I knew the best thing for my novel was to slice off the first 3 chapters and start the book where Kailyn finds a nearly dead Damarion on the beach. One problem - it might lead the focus of the book to be Kailyn instead of Damarion, and I couldn't stand that. So I fussed over the first 3 useless chapters for two months and shelved the WIP.

So, as I sat my my computer throwing bits of 1st draft around like confetti, I started thinking. I have to start the story at that previously mentioned point. Which means I have to deal with my issues with my FMC. But first, a little procrastination. I'm do so much changing (like, solidifing the setting), I thought some characters deserved name changes. And you know what? I never really liked Kailyn for a name anyway.

Five minutes of name research and a list of 10 potential names, and popular vote had a new name for my Female protagonist - Cora. Ah, it brings up thoughts of femme fatales and Lana Turner.
A young Lana Turner would totally make a great Steampunk Princess.

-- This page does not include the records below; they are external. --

Simulation summary

Sn3SiC2 [P3m1] by rVV10 -> density of states within about 0.2 eV of the Fermi level 0.287 states/eV per atom
PdBrCl [Cc] by DFT (LDA) -> volume 22.1 Å³/atom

Calculated properties

Calculations on KLaCd2Te2S2 (space group P-3m1, trigonal) (bands: hse06, direction: fastest, kelvin: 300, field: 100, length: 50) with ensemble Monte Carlo (on r2SCAN's valleys corrected by HSE06) yield a μ_e along the field (Monte Carlo) of 330 cm²/Vs.
Calculations on zinc-blende AlP (bands: hse06, direction: fastest, kelvin: 300, field: 100, length: 50) with ensemble Monte Carlo (on r2SCAN's valleys corrected by HSE06) yield a μ_e along the field (Monte Carlo) of 780 cm²/Vs.
With ensemble Monte Carlo (on r2SCAN's valleys corrected by HSE06), we obtain for LaBiO4 (space group C2/c, monoclinic) (bands: hse06, direction: fastest, kelvin: 300, field: 300, length: 50) a μ_e along the field (Monte Carlo) of 150 cm²/Vs.
Calculations on BeSiS3 (space group C2221) (bands: r2scan, direction: fastest, kelvin: 300, field: 20, length: 50) with Monte Carlo on r2SCAN's valleys yield a μ_e along the field (Monte Carlo) of 300 cm²/Vs.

Simulation summary

| compound | space group | case | theory | volume [Å³/atom] | observed |
|---|---|---|---|---|---|
| ScTlS₂ | P6₃/mmc, No. 194 | +2% equibiaxial strain in (101̄0) | PBEsol | 23 | - |
| WMo₇N₈ | P3m1, No. 156 | -4.5% equibiaxial strain in (0001) | PBE | 10 | - |
| L12 LaSn₃ | Pm3̄m, No. 221 | uniaxial strain ε = +2.25% along [001] | PBE | 28 | unstrained LaSn3 (Pm-3m): volume = 27.17 Å³/atom (diffraction) |
| zinc-blende SnC | F-43m | - | r2SCAN | 16 | - |
| SiSn | P3̄m1, No. 164 | - | PBEsol | 26 | - |
| ZnPtF₆ | R3̄, No. 148 | uniaxial strain ε = +1% along [112̄0] | PET-OMat-S (machine-learned potential) | 13 | unstrained ZnPtF6 (R-3): volume = 12.37 Å³/atom (diffraction) |
| Ni₂HgSn | P3̄m1, No. 164 | - | PET-OMat-S (machine-learned potential) | 18 | - |
| HfZr₃Se₈ | I4̄2m, No. 121 | - | SevenNet-0+D3(BJ) (machine-learned potential) | 23 | - |
| Pt₃CdO₆ | Cmmm, No. 65 | - | r2SCAN | 12 | - |
| Li₂Pt | P6₃/mmc, No. 194 | - | MACE-MPA-0 (machine-learned potential) | 14 | Li2Pt (P6/mmm): volume = 13.52 Å³/atom (diffraction) |
| ZrTiS₄ | P4̄m2, No. 115 | 12 GPa | LDA | 17 | - |
| In₃PSb₂ | I4/mmm, No. 139 | 1 GPa | PBE | 26 | - |
| Cu₂FeSSe₂ | P3m1, No. 156 | - | PET-OMat-S (machine-learned potential) | 19 | - |
| Y₂AuCuSb₄ | P4̄m2, No. 115 | +1% equibiaxial strain in (001) | PBEsol | 23 | - |
| TiZr₂O₆ | Immm, No. 71 | 3 GPa | PBE | 10 | - |
| EuIn₂Al₂ | Imm2, No. 44 | - | PBEsol | 24 | - |
| SnSe | P63/mmc | - | PBEsol | 27 | SnSe (Fm-3m): volume = 27.27 Å³/atom (diffraction) |
| Fe₆GaSn | P6̄m2, No. 187 | 7.5 GPa | PBE | 13 | - |
| Si₂SeCTe₅ | P3m1, No. 156 | - | r²SCAN+rVV10 | 25 | - |
| MoPb₂ | P6₄22, No. 181 | uniaxial strain ε = -0.75% along [11̄00] | MACE-MPA-0 (machine-learned potential) | 22 | - |
| HfSnPtSe6 | P3m1 | +1% uniaxial strain along [1-100] | SevenNet-0+D3(BJ) (machine-learned potential) | 24 | - |
| δ′-Ti2N | I41/amd | - | PBEsol | 12 | volume = 12.58 Å³/atom (diffraction) |
| Sc₂InN₃ | Immm, No. 71 | - | LDA | 11 | - |
| rock-salt CaO | - | - | PBE | 14 | volume = 13.95 Å³/atom (298 K, diffraction) |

compound  space group  system  experiment  theory  remark  surface energy per unit area [J/m2]
ordered Ga0.4Al0.6P0.4As0.6 (100)  No. 44  5.9 Å thin film  -  PBEsol  -  0.9
WC-type TaN (11-20)  -  7.3 Å thin film  -  PET-OMAD-S (machine-learned potential)  -  3.1
CoPt2Cu  Pmmm  (110) surface, 8.6 Å film  -  PBEsol  -  1.9
cubic ZnTe (110)  -  13.1 Å thin film  surface energy = 0.56 J/m² ((110) face, fracture energy, fracture experiments)  PET-OMat-S (machine-learned potential)  -  0.2
GaAl2N3 (11-20)  No. 164  8.7 Å thin film  -  PBEsol+D3  doubtful: it includes the strain energy of another functional's geometry  3.3
A-type Y2O3 (11-20)  -  9.2 Å thin film  Y2O3 (cubic, Ia-3): mean surface energy = 1.66 J/m² (surface enthalpy)  PBE  -  1.4
ZrTiC2  R-3m  (11-20) surface, 9.6 Å film  -  LDA  doubtful: it includes the strain energy of another functional's geometry  3.8
ScGaAl2P4  P4/mmm  (110) surface, 12.9 Å film  -  r2SCAN+rVV10  -  0.8
ordered PtS0.5SeTe0.5 (010)  No. 8  5.7 Å thin film  -  PBE  -  0.8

So I started writing, and Cora was doing things. She was smart and quick thinking and a touch rebellious... Before I knew it, I had a new chapter 1 that I was excited about. Then I started thinking about it. Why was it so much easier to write this new chapter 1?

Because Cora is not Kailyn. Cora is everything I wanted Kailyn to be.

Then it came to me - I just cut Kailyn out of the book. But didn't delete the spot, I delted the character, and replaced her with someone better.

So, there's a few lessons I learned from this. 1.) Everything is in a name, and 2.) You can delete a character without deleting a character's role. When I started writing about Cora, I didn't think of her as Kailyn with a new name. Even a new image came to my mind as I was writing. Everything about the character just clicked in my head. Immeadately, I started referring to Kailyn as Cora. The act of changing her name allowed me to change the character because I was no longer thinking of that character. I was thinking of someone new.

And I solved one of my biggest issues with the manuscript by deleting that character I hated withouth deleting the role I assigned her.

So I think a really good trick when you're stuck with a flat character is to change up a name. It worked perfectly for me!


  1. Congrats on killing off a character that wasn't working for you, and casting her replacement!

    I've given you the Kreativ Blogger award. Read more here:

  2. Cora is a great name: solid and old school and perfect for a modern smart rebellious woman. It is amazing what you can do once you see your way into fixing a problem, isn't it?

    Elizabeth Twist: Writer, Plague Enthusiast

    1. Yes it is! And sometimes it's hard to believe such a simple solution would work.